As of June 30, 2002, our material purchase commitments, including usage of
telecommunication lines and data services, hardware support services,
equipment and software purchases, totaled $4.4 million.

We lease office facilities under various operating leases that expire through
2008. Total future minimum lease payments, net of sublease rental income,
under these leases amount to approximately $19.2 million.

We lease capital equipment under various capital lease obligations that
expire through 2003. Total future minimum lease payments amount to
approximately $1.4 million.

We borrow funds under a revolving credit line that expired on July 31, 2002.
As of June 30, 2002, we had borrowed $5.0 million under this arrangement and
$2.5 million remained available. We are currently renegotiating this
arrangement to maintain the availability of these funds.

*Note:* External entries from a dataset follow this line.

Relaxed surfaces of HgMg2F6 (P42/mnm)

Miller indices refer to the conventional cell with roughly a = 4.8 Å, c = 9.7 Å. A slab's termination, or an adsorbate's site, needn't be the most stable one. Unless it was free, the lattice is the bulk crystal's, which may come from another functional.

A (110) slab (36 F, 6 Hg and 12 Mg atoms), relaxed in r2SCAN:
54
Lattice="6.86 0 0 0 9.6773 0 0 0 24.0652" pbc="T T F"
F 0 2.991 7.211
F 0 6.686 7.211
F 0 0 7.414
Hg 0 4.839 8.335
F 2.105 1.822 8.44
F 4.755 1.822 8.44
F 2.105 7.855 8.44
F 4.755 7.855 8.44
Hg 3.43 0 8.46
Mg 0 1.595 8.511
Mg 0 8.083 8.511
F 2.272 4.839 8.643
F 4.588 4.839 8.643
Mg 3.43 3.244 8.782
Mg 3.43 6.433 8.782
F 0 0 9.813
F 0 2.998 9.998
F 0 6.679 9.998
F 3.43 2.984 10.651
F 3.43 6.694 10.651
F 3.43 0 10.795
Hg 0 0 12.033
Mg 3.43 1.564 12.033
F 1.453 1.816 12.033
F 5.407 1.816 12.033
Mg 0 3.198 12.033
F 1.208 4.839 12.033
Hg 3.43 4.839 12.033
F 5.652 4.839 12.033
Mg 0 6.479 12.033
F 1.453 7.861 12.033
F 5.407 7.861 12.033
Mg 3.43 8.113 12.033
F 3.43 0 13.27
F 3.43 2.984 13.414
F 3.43 6.694 13.414
F 0 2.998 14.067
F 0 6.679 14.067
F 0 0 14.253
Mg 3.43 3.244 15.283
Mg 3.43 6.433 15.283
F 2.272 4.839 15.422
F 4.588 4.839 15.422
Hg 3.43 0 15.605
Mg 0 1.595 15.555
F 2.105 1.822 15.625
F 4.755 1.822 15.625
F 2.105 7.855 15.625
F 4.755 7.855 15.625
Mg 0 8.083 15.555
Hg 0 4.839 15.731
F 0 0 16.651
F 0 2.991 16.854
F 0 6.686 16.854

A (110) slab with CO added as an adsorbate (1 C, 36 F, 6 Hg, 12 Mg and 1 O atoms), relaxed in r2SCAN with the first 36 atoms held:
56
Lattice="6.86 0 0 0 9.6773 0 0 0 24.0652" pbc="T T F"
F 0 2.991 5.961
F 0 6.686 5.961
F 0 0 6.164
Hg 0 4.839 7.085
Hg 3.43 0 7.21
F 2.105 1.822 7.19
F 4.755 1.822 7.19
F 2.105 7.855 7.19
F 4.755 7.855 7.19
Mg 0 1.595 7.261
Mg 0 8.083 7.261
F 2.272 4.839 7.393
F 4.588 4.839 7.393
Mg 3.43 3.244 7.532
Mg 3.43 6.433 7.532
F 0 0 8.563
F 0 2.998 8.748
F 0 6.679 8.748
F 3.43 2.984 9.401
F 3.43 6.694 9.401
F 3.43 0 9.545
Hg 0 0 10.783
Mg 3.43 1.564 10.783
F 1.453 1.816 10.783
F 5.407 1.816 10.783
Mg 0 3.198 10.783
F 1.208 4.839 10.783
Hg 3.43 4.839 10.783
F 5.652 4.839 10.783
Mg 0 6.479 10.783
F 1.453 7.861 10.783
F 5.407 7.861 10.783
Mg 3.43 8.113 10.783
F 3.43 0 12.02
F 3.43 2.984 12.164
F 3.43 6.694 12.164
F 0.026 3.017 12.804
F 0.029 6.661 12.804
F 0.025 0.001 13.009
F 4.715 4.839 13.941
Mg 3.544 3.249 14.026
Mg 3.544 6.429 14.026
Mg 0.039 1.615 14.281
F 4.813 1.78 14.335
F 2.108 1.949 14.34
F 2.109 7.731 14.341
F 4.814 7.899 14.334
Mg 0.04 8.064 14.281
Hg 3.334 0 14.384
Hg 0.118 4.839 14.437
F 2.433 4.839 14.453
F 0.245 0.001 15.4
F 6.817 3.004 15.601
F 6.818 6.674 15.6
C 2.546 0.014 16.668
O 2.159 0.035 17.719

A (110) slab with CO added as an adsorbate (1 C, 36 F, 6 Hg, 12 Mg and 1 O atoms), relaxed in r2SCAN with the first 36 atoms held:
56
Lattice="6.86 0 0 0 9.6773 0 0 0 24.0652" pbc="T T F"
F 0 2.991 5.961
F 0 6.686 5.961
F 0 0 6.164
Hg 0 4.839 7.085
Hg 3.43 0 7.21
F 2.105 1.822 7.19
F 4.755 1.822 7.19
F 2.105 7.855 7.19
F 4.755 7.855 7.19
Mg 0 1.595 7.261
Mg 0 8.083 7.261
F 2.272 4.839 7.393
F 4.588 4.839 7.393
Mg 3.43 3.244 7.532
Mg 3.43 6.433 7.532
F 0 0 8.563
F 0 2.998 8.748
F 0 6.679 8.748
F 3.43 2.984 9.401
F 3.43 6.694 9.401
F 3.43 0 9.545
Hg 0 0 10.783
Mg 3.43 1.564 10.783
F 1.453 1.816 10.783
F 5.407 1.816 10.783
Mg 0 3.198 10.783
F 1.208 4.839 10.783
Hg 3.43 4.839 10.783
F 5.652 4.839 10.783
Mg 0 6.479 10.783
F 1.453 7.861 10.783
F 5.407 7.861 10.783
Mg 3.43 8.113 10.783
F 3.43 0 12.02
F 3.43 2.984 12.164
F 3.43 6.694 12.164
F 0 2.981 12.81
F 0 6.678 12.811
F 0.001 9.641 13.007
Mg 3.431 6.418 14.022
Mg 3.432 3.224 14.076
F 2.267 4.839 14.13
F 4.596 4.84 14.124
Mg 0 1.563 14.292
F 2.085 1.769 14.322
F 4.775 1.765 14.317
Mg 0 8.055 14.319
Hg 3.428 9.645 14.335
Hg 0.001 4.809 14.413
F 2.102 7.826 14.396
F 4.757 7.828 14.396
F 0.001 9.655 15.414
F 6.855 2.968 15.599
F -0.001 6.634 15.601
C 3.454 3.269 16.511
O 3.474 3.241 17.631

A (110) slab with CO added as an adsorbate (1 C, 36 F, 6 Hg, 12 Mg and 1 O atoms), relaxed in r2SCAN with the first 36 atoms held:
56
Lattice="6.86 0 0 0 9.6773 0 0 0 24.0652" pbc="T T F"
F 0 2.991 5.961
F 0 6.686 5.961
F 0 0 6.164
Hg 0 4.839 7.085
Hg 3.43 0 7.21
F 2.105 1.822 7.19
F 4.755 1.822 7.19
F 2.105 7.855 7.19
F 4.755 7.855 7.19
Mg 0 1.595 7.261
Mg 0 8.083 7.261
F 2.272 4.839 7.393
F 4.588 4.839 7.393
Mg 3.43 3.244 7.532
Mg 3.43 6.433 7.532
F 0 0 8.563
F 0 2.998 8.748
F 0 6.679 8.748
F 3.43 2.984 9.401
F 3.43 6.694 9.401
F 3.43 0 9.545
Hg 0 0 10.783
Mg 3.43 1.564 10.783
F 1.453 1.816 10.783
F 5.407 1.816 10.783
Mg 0 3.198 10.783
F 1.208 4.839 10.783
Hg 3.43 4.839 10.783
F 5.652 4.839 10.783
Mg 0 6.479 10.783
F 1.453 7.861 10.783
F 5.407 7.861 10.783
Mg 3.43 8.113 10.783
F 3.43 0 12.02
F 3.43 2.984 12.164
F 3.43 6.694 12.164
F 0 3.004 12.816
F 0 6.673 12.815
F 6.855 0 13.005
Mg 3.433 3.242 14.033
Mg 3.433 6.435 14.033
F 2.276 4.839 14.179
F 4.592 4.839 14.176
Mg 0.003 1.599 14.298
Mg 0.003 8.078 14.298
Hg 3.444 0 14.369
F 2.105 1.827 14.369
F 4.766 1.831 14.373
F 2.104 7.85 14.367
F 4.767 7.846 14.373
Hg 0.004 4.839 14.479
F 0.001 0 15.405
F 0.013 2.99 15.61
F 0.014 6.688 15.61
O 2.591 9.656 17.021
C 1.729 9.652 17.752

A (110) slab (36 F, 6 Hg and 12 Mg atoms), relaxed in r2SCAN with the first 36 atoms held:
54
Lattice="6.86 0 0 0 9.6773 0 0 0 24.0652" pbc="T T F"
F 0 2.991 5.961
F 0 6.686 5.961
F 0 0 6.164
Hg 0 4.839 7.085
Hg 3.43 0 7.21
F 2.105 1.822 7.19
F 4.755 1.822 7.19
F 2.105 7.855 7.19
F 4.755 7.855 7.19
Mg 0 1.595 7.261
Mg 0 8.083 7.261
F 2.272 4.839 7.393
F 4.588 4.839 7.393
Mg 3.43 3.244 7.532
Mg 3.43 6.433 7.532
F 0 0 8.563
F 0 2.998 8.748
F 0 6.679 8.748
F 3.43 2.984 9.401
F 3.43 6.694 9.401
F 3.43 0 9.545
Hg 0 0 10.783
Mg 3.43 1.564 10.783
F 1.453 1.816 10.783
F 5.407 1.816 10.783
Mg 0 3.198 10.783
F 1.208 4.839 10.783
Hg 3.43 4.839 10.783
F 5.652 4.839 10.783
Mg 0 6.479 10.783
F 1.453 7.861 10.783
F 5.407 7.861 10.783
Mg 3.43 8.113 10.783
F 3.43 0 12.02
F 3.43 2.984 12.164
F 3.43 6.694 12.164
F 0.019 2.997 12.805
F 0.019 6.68 12.805
F 6.84 0 13.003
F 4.774 4.839 13.913
Mg 3.622 3.238 14.033
Mg 3.622 6.439 14.033
Mg 0.013 1.602 14.282
Mg 0.013 8.076 14.282
Hg 3.1 0 14.36
F 4.77 1.667 14.36
F 2.132 1.986 14.371
Hg 0.191 4.839 14.431
F 2.495 4.839 14.447
F 2.132 7.692 14.371
F 4.77 8.011 14.36
F 0.531 0 15.32
F 6.736 3.008 15.564
F 6.736 6.669 15.564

We expect that existing cash resources will be sufficient to fund our
anticipated working capital and capital expenditure needs for at least the
next 12 months. We expect to experience positive cash flow for at least the
next 12 months and that existing cash reserves will therefore be sufficient
to meet our capital requirements during this period. We base our expense
levels in part on our expectations of future revenue levels. If our revenue
for a particular period is lower than we expect, we may take steps to reduce
our operating expenses accordingly. If cash generated from operations is
insufficient to satisfy our liquidity requirements, we may seek to sell
additional public or private equity securities or obtain additional debt
financing. There can be no assurance that additional financing will be
available at all or, if available, will be obtainable on terms favorable to
us. If we are unable to obtain additional financing, we may be required to
reduce the scope of our planned technology and product development and sales
and marketing efforts, which could harm our business, financial condition and
operating results. Additional financing may also be dilutive to our existing
stockholders.

Factors That May Affect Results

The risks and uncertainties described below are not the only ones we face.
To the extent any of the following risks actually materialize, our business,
financial condition or results of operations could be materially and
adversely affected.

WE INCURRED NET LOSSES IN 1998, 1999, 2000 AND 2001. WHILE WE REALIZED NET
EARNINGS IN THE FIRST AND SECOND QUARTERS OF 2002, THERE IS NO ASSURANCE THAT
WE WILL BE ABLE TO ACHIEVE THESE RESULTS IN THE FUTURE, AND WE MAY EXPERIENCE
NET LOSSES IN FUTURE QUARTERS.

As of June 30, 2002, we had an accumulated deficit of approximately $120.7
million. We reported net earnings of approximately $4.4 million for the six
months ended June 30, 2002 compared to net losses of approximately $20.0
million for the six months ended June 30, 2001. Our net earnings were
approximately 7% of revenue for the six months ended June 30, 2002. While we
realized net earnings in the first and second quarter of 2002, we may
experience net losses in future quarters. If we incur net losses in the
future, we may not be able to maintain or increase the number of our
employees, our investment in expanding our network services and application
platform or our sales, marketing and research and development programs in
accordance with our present plans, each of which is critical to our long-term
success.

BECAUSE OUR QUARTERLY RESULTS VARY AND ARE DIFFICULT TO PREDICT, WE MAY FAIL
TO MEET QUARTERLY FINANCIAL EXPECTATIONS, WHICH MAY CAUSE OUR STOCK PRICE TO
DECLINE.

We commenced operations in February 1995 and our business originally
consisted of consulting services. In early 1998, we licensed an interactive
communications product to a small number of customers. We began offering
WebEx Meeting Center in February 1999, our first real-time, interactive
multimedia communications service, and began selling this service to
customers and distribution partners. Because of our limited operating
history in providing services and other factors, our quarterly revenue and
operating results are difficult to predict. In addition, because of the
emerging nature of the market for web communications services, our quarterly
revenue and operating results may fluctuate from quarter to quarter. A
number of other factors could cause fluctuations in our operating results.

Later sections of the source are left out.